Primed for Agniveer, 16 from eastern Assam got police job
The Hindu
The Army’s pre-recruitment training helped 19 out of 36 youths get into the security forces from an area that used to supply fighters for the ULFA
Mihir Changmai, Monalisa Boro and 14 others couldn’t crack the Agniveer test. But their Army-aided preparation for the four-year stint as a soldier helped them get into the Assam police instead.
These new police recruits and three others who made it as Agniveers are from a part of eastern Assam that once supplied extremist groups, such as the United Liberation Front of Asom, an assembly line of guerrilla fighters.
An Army unit in the once-notorious ‘ANA Triangle’ had organised a pre-recruitment training for 35 days in July and August, after the stage was set to induct the first set of Agniveers who would form a distinct rank in the armed forces.
In military jargon, ANA expands to Assam-Nagaland-Arunachal Pradesh.

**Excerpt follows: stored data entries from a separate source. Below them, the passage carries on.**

Machine-learning estimates for known or invented materials (not simulated directly).

We ran ML-DFT (r2SCAN) on ordered Ba3Mo0.5W1.5N6 in No. 76 and found that its electronic permittivity by r2SCAN is 5.53.

We ran ML-DFT (r2SCAN) on Pa and Ti on each other's sites in AlPaTiO6 in P-31c (charge: 0) and found that its energy to exchange two nearby atoms is 1.58 eV.

When S incorporated on the F sublattice (SF) in ordered Ba0.25Sr0.75F2 in No. 221 is calculated with ML-hybrid DFT (HSE06) (remark: further charges may be stable), the transition level above valence band (+1/0) is 3.50 eV.

When Ti9Al6Cu20Si20 in P2/m is calculated with ML-r²SCAN, quasi-harmonic to first order, the mean linear thermal expansion at 300 K by r2SCAN is 11.7 10⁻⁶/K.

We ran ML-DFT (r2SCAN) on a (01-12)-oriented surface of C2Fe3Zr2 in No. 164 and found that its surface energy is 1.96 J/m2.

When a (11-20)-oriented surface of CInTiV in No. 164 is calculated with ML-DFT-PBEsol, the work function is 3.81 eV.

When RhTe2 on AlGaAs2(110) is calculated with ML-r²SCAN with HSE06 band edges (remark: this method failed a lab check), the electron barrier is 1.04 eV.

When Pm-3m PrMg(100) on a F-43m InP(110) substrate is calculated with ML-r²SCAN+rVV10 (remark: this method failed a lab check), the work of separation is 2.32 J/m².

When aluminum containing dissolved oxygen at 400 kelvin is calculated with ML-DFT (r2SCAN), the free energy of segregation to grain boundaries is -0.37 eV.

We ran ML-r²SCAN with HSE06 band edges on HfGa3/diamond(100) (remark: this method failed a lab check) and found that its electron barrier is 4.04 eV.

We ran ML-DFT (r2SCAN) on Ca2CuAuGe2 in P3m1 and found that its bulk modulus is 65 GPa.

We ran ML-DFT (r2SCAN) on a stack with a mixed oxide of strontium (50%) and titanium (50%) between amorphous SiO2 and amorphous HfO2 (remark: a learned potential made the glass; this method failed a lab check; the HfO2 is largely crystalline) and found that its threshold shift is -0.628 V.

We ran ML-GW (G0W0@r²SCAN) on K4Se2O6·4H2O in No. 9 and found that its estimated band gap is 7.57 eV.

We ran ML-DFT (r2SCAN) on Cr4CuO3 in No. 123 and found that its bulk modulus is 147 GPa.

When amorphous Si81Y19 oxynitride with 32% N is calculated with an ML model of a learned potential, the density is 3.12 g/cm³.

We ran ML-HSE06 + SOC on the InxAl1−xP (x = 0.875)/GaAs0.75P0.125Sb0.125 heterojunction, strained to Ge (110) (remark: this method failed a lab check) and found that its electron barrier from the first layer into the second is 0.02 eV.

We ran ML-r²SCAN+rVV10 on Fm-3m Rh(110) on a R-3m RbLaSe2(10-14) substrate, fit 2 (remark: this method failed a lab check) and found that its work of separation is 1.77 J/m².

When Sb(0001) in contact with YSi(010) (CrB structure) is calculated with ML-r²SCAN+rVV10 (remark: this method failed a lab check), the work of separation is 1.24 J/m².

When W on Ta's site in Ca2Ta2O7 in C2/m is calculated with ML-r²SCAN with HSE06 band edges (remark: further charges may be stable), the transition level above valence band (0/-1) is 5.28 eV.

When Sr2CoSi2O7 in C2/c is calculated with ML-hybrid DFT (HSE06), the electronic permittivity is 2.86.

When Pt3Sn(111) in contact with Y2SiO5(001) (X2 oxyorthosilicate structure) is calculated with ML-r²SCAN+rVV10 (remark: this method failed a lab check), the work of separation is 1.10 J/m².

When Im-3m Fe(110) on P21 Te2O5(001) is calculated with ML-r²SCAN+rVV10 with HSE06 band edges (remark: this method failed a lab check), the electron barrier is 0.75 eV.

When As incorporated on the Se sublattice (AsSe) in Na2PtSe2 in No. 36 is calculated with ML-DD-RSH-CAM (remark: further charges may be stable), the transition level above valence band (0/-1) is 1.39 eV.

We ran ML-DFT (r2SCAN) on crystalline MoPd on amorphous SiO2 (remark: a learned potential made the glass) and found that its unrelaxed work of separation is 1.00 J/m².

When Cu4Pd4V in No. 139 is calculated with ML-DFT (r2SCAN), the shear modulus is 61 GPa.

When As14Cs2In9RbTe3 in No. 9 is calculated with ML-DFT (r2SCAN), the electronic permittivity by r2SCAN is 10.3.

We ran ML-r²SCAN with HSE06 band edges on La on Cd's site in Cu2CdGeSe4 in I-42m (in the growth that favours it most) (remark: further charges may be stable) and found that its formation energy with Fermi level in mid gap is 1.39 eV.

We ran ML-hybrid DFT (HSE06) on Mg2SeO in I-42d and found that its electronic permittivity is 3.79.

We ran ML-r²SCAN+rVV10 on a (102)-oriented surface of ordered Mg0.25Zn0.75Se in No. 121 and found that its surface energy is 0.56 J/m2.

When P21/c Ba2Bi2O5(011) covered by Pnma Co2Si(101) is calculated with ML-r²SCAN+rVV10 with HSE06 band edges (remark: this method failed a lab check), the electron barrier is 0.81 eV.

We ran ML-PBE0 on Ba3CaO4 in P42/m and found that its static permittivity is 34.5.

When Ir(111) in contact with NaCl(001) (rock salt structure) is calculated with ML-r²SCAN+rVV10 (remark: this method failed a lab check), the work of separation is 0.47 J/m².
Values estimated by a neural network (not first-principles results):

At the ML-r2SCAN+rVV10 level, a-La0.57Sr0.3Ti0.13Ox (remark: a learned potential made the glass) shows a ρ of 5.44 g cm⁻³.
According to ML-r2SCAN+rVV10, amorphous aluminum lithium oxynitride (Al0.8Li0.2O1.028N0.181) (remark: a learned potential made the glass) has a ρ of 2.88 g cm⁻³.
According to ML-r2SCAN+rVV10, a-Zn0.34Mg0.25Ga0.21Hf0.2Ox (remark: a learned potential made the glass) has a ρ of 5.94 g cm⁻³.
At the ML-r2SCAN+rVV10 level, amorphous Ta60Si33Ge7 oxide (remark: a learned potential made the glass) shows a ρ of 5.55 g cm⁻³.
According to ML-r2SCAN+rVV10, a-In0.51Sn0.19Zn0.15Ca0.15Ox (remark: a learned potential made the glass) has a ρ of 6.16 g cm⁻³.
According to ML-r2SCAN+rVV10, amorphous Zr50Hf26Ti13W11 oxide (remark: a learned potential made the glass) has a ρ of 6.46 g cm⁻³.
At the ML-r2SCAN+rVV10 level, a-Hf0.68Al0.14Zr0.12Si0.06Ox (remark: a learned potential made the glass) shows a ρ of 7.92 g cm⁻³.
At the ML-r2SCAN+rVV10 level, amorphous As8Se54Te38 (remark: a learned potential made the glass) shows a ρ of 4.97 g cm⁻³.
At the ML-r2SCAN level, a-Hf0.65N0.35 (remark: a learned potential made the glass) shows a ρ of 12.90 g cm⁻³.
According to ML-r2SCAN+rVV10, a-Sn0.43Sc0.27Mg0.22La0.08Ox (remark: a learned potential made the glass) has a ρ of 5.33 g cm⁻³.
According to ML-r2SCAN+rVV10, a-Te0.81Al0.19 (remark: a learned potential made the glass) has a ρ of 5.22 g cm⁻³.
According to ML-r2SCAN+rVV10, a-Se0.42Te0.26Zr0.22As0.1 (remark: a learned potential made the glass) has a ρ of 5.10 g cm⁻³.
At the ML-r2SCAN level, Co0.78Si0.08Ta0.07Sc0.07 metallic glass (remark: a learned potential made the glass) shows a ρ of 8.80 g cm⁻³.
At the ML-r2SCAN+rVV10 level, amorphous Ge25Se49Nb26 (remark: a learned potential made the glass) shows a ρ of 5.18 g cm⁻³.
At the ML-r2SCAN+rVV10 level, amorphous silicon yttrium calcium oxynitride (Si0.81Y0.11Ca0.08O0.782N0.722) (remark: a learned potential made the glass) shows a ρ of 3.08 g cm⁻³.
According to ML-r2SCAN+rVV10, a-Se0.76Nb0.14Sb0.1 (remark: a learned potential made the glass) has a ρ of 4.69 g cm⁻³.
According to ML-r2SCAN+rVV10, a-Al0.6Y0.24Ta0.16Ox (remark: a learned potential made the glass) has a ρ of 4.82 g cm⁻³.
According to ML-r2SCAN, amorphous Fe57Si15Zr21Ga7 (remark: a learned potential made the glass) has a ρ of 6.92 g cm⁻³.
At the ML-r2SCAN level, molybdenum-iridium metallic glass (80 at.% Mo and 20 at.% Ir) (remark: a learned potential made the glass) shows a ρ of 12.09 g cm⁻³.
At the ML-r2SCAN+rVV10 level, a-Hf0.5Zr0.28Pb0.22Ox (remark: a learned potential made the glass) shows a ρ of 8.07 g cm⁻³.
At the ML-r2SCAN+rVV10 level, amorphous hafnium zirconium oxynitride (Hf0.72Zr0.28O0.511N0.992) (remark: a learned potential made the glass) shows a ρ of 8.90 g cm⁻³.
According to ML-r2SCAN+rVV10, amorphous Al80Mg12K8 oxide (remark: a learned potential made the glass) has a ρ of 2.94 g cm⁻³.
At the ML-r2SCAN+rVV10 level, amorphous Mo40Sr32Si24Ti4 oxide (remark: a learned potential made the glass) shows a ρ of 4.32 g cm⁻³.
According to ML-r2SCAN+rVV10, amorphous silicon titanium oxynitride (Si0.68Ti0.32O0.8N0.8) (remark: a learned potential made the glass) has a ρ of 3.14 g cm⁻³.
At the ML-r2SCAN+rVV10 level, a-Se0.74As0.14Sb0.07Ge0.05 (remark: a learned potential made the glass) shows a ρ of 4.46 g cm⁻³.
According to ML-r2SCAN+rVV10, amorphous silicon lithium barium aluminum oxynitride (Si0.59Li0.24Ba0.11Al0.06O1.091N0.273) (remark: a learned potential made the glass) has a ρ of 3.00 g cm⁻³.
According to ML-r2SCAN+rVV10, a-Si0.58Al0.25B0.17Ox (remark: a learned potential made the glass) has a ρ of 2.27 g cm⁻³.
At the ML-r2SCAN+rVV10 level, a-Te0.77Sb0.13In0.1 (remark: a learned potential made the glass) shows a ρ of 5.83 g cm⁻³.
According to ML-r2SCAN+rVV10, amorphous silicon aluminum oxynitride (Si0.74Al0.26O0.84N0.687) (remark: a learned potential made the glass) has a ρ of 2.83 g cm⁻³.
According to ML-r2SCAN, amorphous Zr55Si45 (remark: a learned potential made the glass) has a ρ of 5.54 g cm⁻³.
According to ML-r2SCAN+rVV10, amorphous silicon zirconium oxide (Zr/(Si+Zr) = 0.03) (remark: a learned potential made the glass) has a ρ of 2.28 g cm⁻³.
At the ML-r2SCAN+rVV10 level, amorphous aluminum silicon boron oxynitride (Al0.37Si0.34B0.29O0.441N0.819) (remark: a learned potential made the glass) shows a ρ of 2.80 g cm⁻³.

# Values estimated by a neural network for known or invented materials (not calculations)

According to ML-r2SCAN with HSE06 band edges, a germanium monovacancy (V_Ge) in ZnGe8S (Imm2, orthorhombic) (Δμ at the growth limit of lowest defect ΔHf) (remark: further charges may be stable) has a formation energy (EF = Eg/2) of 1.94 eV.
At the ML-r2SCAN meta-GGA level, Mo with Zr in solid solution (850 K) shows a free energy of solute segregation to grain boundaries of -0.59 eV.
According to ML-HSE06 with spin–orbit coupling, the In0.3125Ga0.6875As0.5P0.5/Al0.625Ga0.375As0.4375Sb0.5625 heterojunction grown on InP(001) (remark: this method failed a lab check) has a ΔEv (In0.3125Ga0.6875As0.5P0.5 relative to Al0.625Ga0.375As0.4375Sb0.5625) of -0.23 eV.
At the ML-r2SCAN with HSE06 band edges level, Ti2Pd on N-terminated diamond(001) (remark: this method failed a lab check) shows an n-type Schottky barrier of 3.41 eV.
At the ML-r2SCAN meta-GGA level, Rh3SbTe2 (Cmcm, orthorhombic) shows a plasma energy of 4.00 eV.
At the ML-HSE06 hybrid DFT level, ScYO3 (P2_1/m, monoclinic) shows an electronic dielectric constant of 3.47.
At the ML-r2SCAN+U level, AgMn6(Ta3O10)(Ta2O7)2 (P21) shows a predicted band gap of 2.27 eV.
According to ML-r2SCAN+rVV10 with HSE06 band edges, CaO(100) (Fm-3m) covered by La2BiO2(103) (I4/mmm) (remark: this method failed a lab check) has an n-type Schottky barrier of 2.33 eV.
At the ML-r2SCAN meta-GGA level, crystalline Mo3Ti on amorphous HfO2 (remark: a learned potential made the glass; this method failed a lab check) shows an effective workfunction Φ_eff of 3.90 eV.
According to ML-r2SCAN meta-GGA, Sc2Si2Se (01-12) (R3m, rhombohedral) has a work function Φ of 4.11 eV.
According to ML-HSE06 hybrid DFT, Zn3MnS4 (C2/c) has a predicted band gap of 3.37 eV.
At the ML-r2SCAN+rVV10 level, Zr21.4La9.6Ba5.9O63.1 glass (remark: a learned potential made the glass) shows a dens. of 5.58 g cm⁻³.
At the ML-r2SCAN meta-GGA level, the Ti5Si3–GaN(000-1) interface shows an interfacial energy γ of 0.45 J m⁻².
At the ML-r2SCAN meta-GGA level, LiMg2ZnInO5 (P1, triclinic) shows an electron effective mass m* of 0.36 m_0.
According to ML-r2SCAN meta-GGA, La20Si9Ge3N4 (P4/ncc, tetragonal) has an intrinsic resistivity at 300 K of 276 μΩ cm.
According to ML-r2SCAN meta-GGA, Al8Ge4Te3S (Fddd, orthorhombic) has a predicted band gap of 0.89 eV.
At the ML model of the study of a defect (r2SCAN, against HSE06's band edges, with one trapped carrier's self-interaction removed) level, antisite hafnium on the calcium sublattice (Hf_Ca) in Ca4Zr3HfO12 (I4mm, tetragonal) (remark: further charges may be stable) shows a mid-gap defect formation energy in the most favourable chemical-potential limit of -2.51 eV.
According to ML-r2SCAN meta-GGA, ZnTi4C3 (0001) (P6_3/mmc, hexagonal) has a specific surface energy of 1.73 J m⁻².
According to ML-r2SCAN meta-GGA, Sr7Ir4Pd16Pt12O (P-4m2, tetragonal) has a plasma energy of 2.82 eV.
At the ML-r2SCAN+rVV10 level, Al32.3Na6.4B3.8O57.4 glass (remark: a learned potential made the glass) shows a dens. of 2.83 g cm⁻³.
At the ML-r2SCAN+rVV10 level, indium-germanium-selenium glass (8 at.% In, 14 at.% Ge and 78 at.% Se) (remark: a learned potential made the glass) shows a dens. of 4.47 g cm⁻³.
According to ML-r2SCAN+rVV10, K2Se3(110) (Cmc2_1) covered by Nb(110) (Im-3m) (remark: this method failed a lab check) has an ideal work of separation of 2.76 J m⁻².
According to ML-r2SCAN meta-GGA, the Pt3Te4–InGaP2(001) interface has an interfacial energy γ of 0.50 J m⁻².
At the ML-r2SCAN+rVV10 with HSE06 band edges level, a Ca(111) coating on Zr-terminated CaZrO3(010) shows an n-type Schottky barrier of 0.77 eV.
According to ML-DFT (PBEsol), Lu3SiC (100) (Cmcm, orthorhombic) has a specific surface energy of 1.41 J m⁻².
At the ML-r2SCAN with HSE06 band edges level, the AuSn–Cd2SeTe(001) interface (remark: this method failed a lab check) shows an n-type Schottky barrier of 0.04 eV.
According to ML-r2SCAN meta-GGA, Ca4SnTe5 (P2_1/m, monoclinic) (remark: without LO-TO splitting) has a highest phonon wavenumber at q = 0 (without LO–TO splitting) of 195 cm-1.
At the ML-r2SCAN+rVV10 level, Sr2ZnSnSe5 (Cmc2_1, orthorhombic) shows a G-modulus of 21.8 GPa.
At the ML-r2SCAN+rVV10 level, gallium-antimony-tellurium glass (5 at.% Ga, 33 at.% Sb and 62 at.% Te) (remark: a learned potential made the glass) shows an E_form of -0.03 eV atom⁻¹.
According to ML-r2SCAN+rVV10, Si27.8Sr5.6Hf1.8O64.8 glass (remark: a learned potential made the glass) has a Young modulus of 65 GPa.
At the ML-r2SCAN+rVV10 level, C2H14N2O16P4Sc2 (P2/c, monoclinic) shows an enthalpy of formation of -1.71 eV atom⁻¹.
According to ML-r2SCAN meta-GGA, Ba3C3Te (I-4m2, tetragonal) has a hole effective mass of 0.90 m_0.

The ANA Triangle largely covers a part of Assam straddling the Charaideo and Dibrugarh districts, close to where the boundaries of the three northeastern States meet.
“When it comes to getting recruited in the armed forces, the difference between success and failure is less than 10 seconds. There was an overwhelming response from the local youths, boys and girls, when we decided to prepare them for the final hurdles,” Colonel Vivek Anand told The Hindu.
The Army’s scouts selected 36 athletic youths who “had it in them” to become soldiers. They were chosen from Joypur, Sapekhaiti, Bangnabari and other areas of Charaideo and Dibrugarh districts.
“In Assam and elsewhere in the northeast, the youths generally do not flunk the physical tests. But many cannot get past the written test, and the tips we provided on how to brush up on maths, science, reasoning and general knowledge set the successful trainees apart,” Col. Anand said.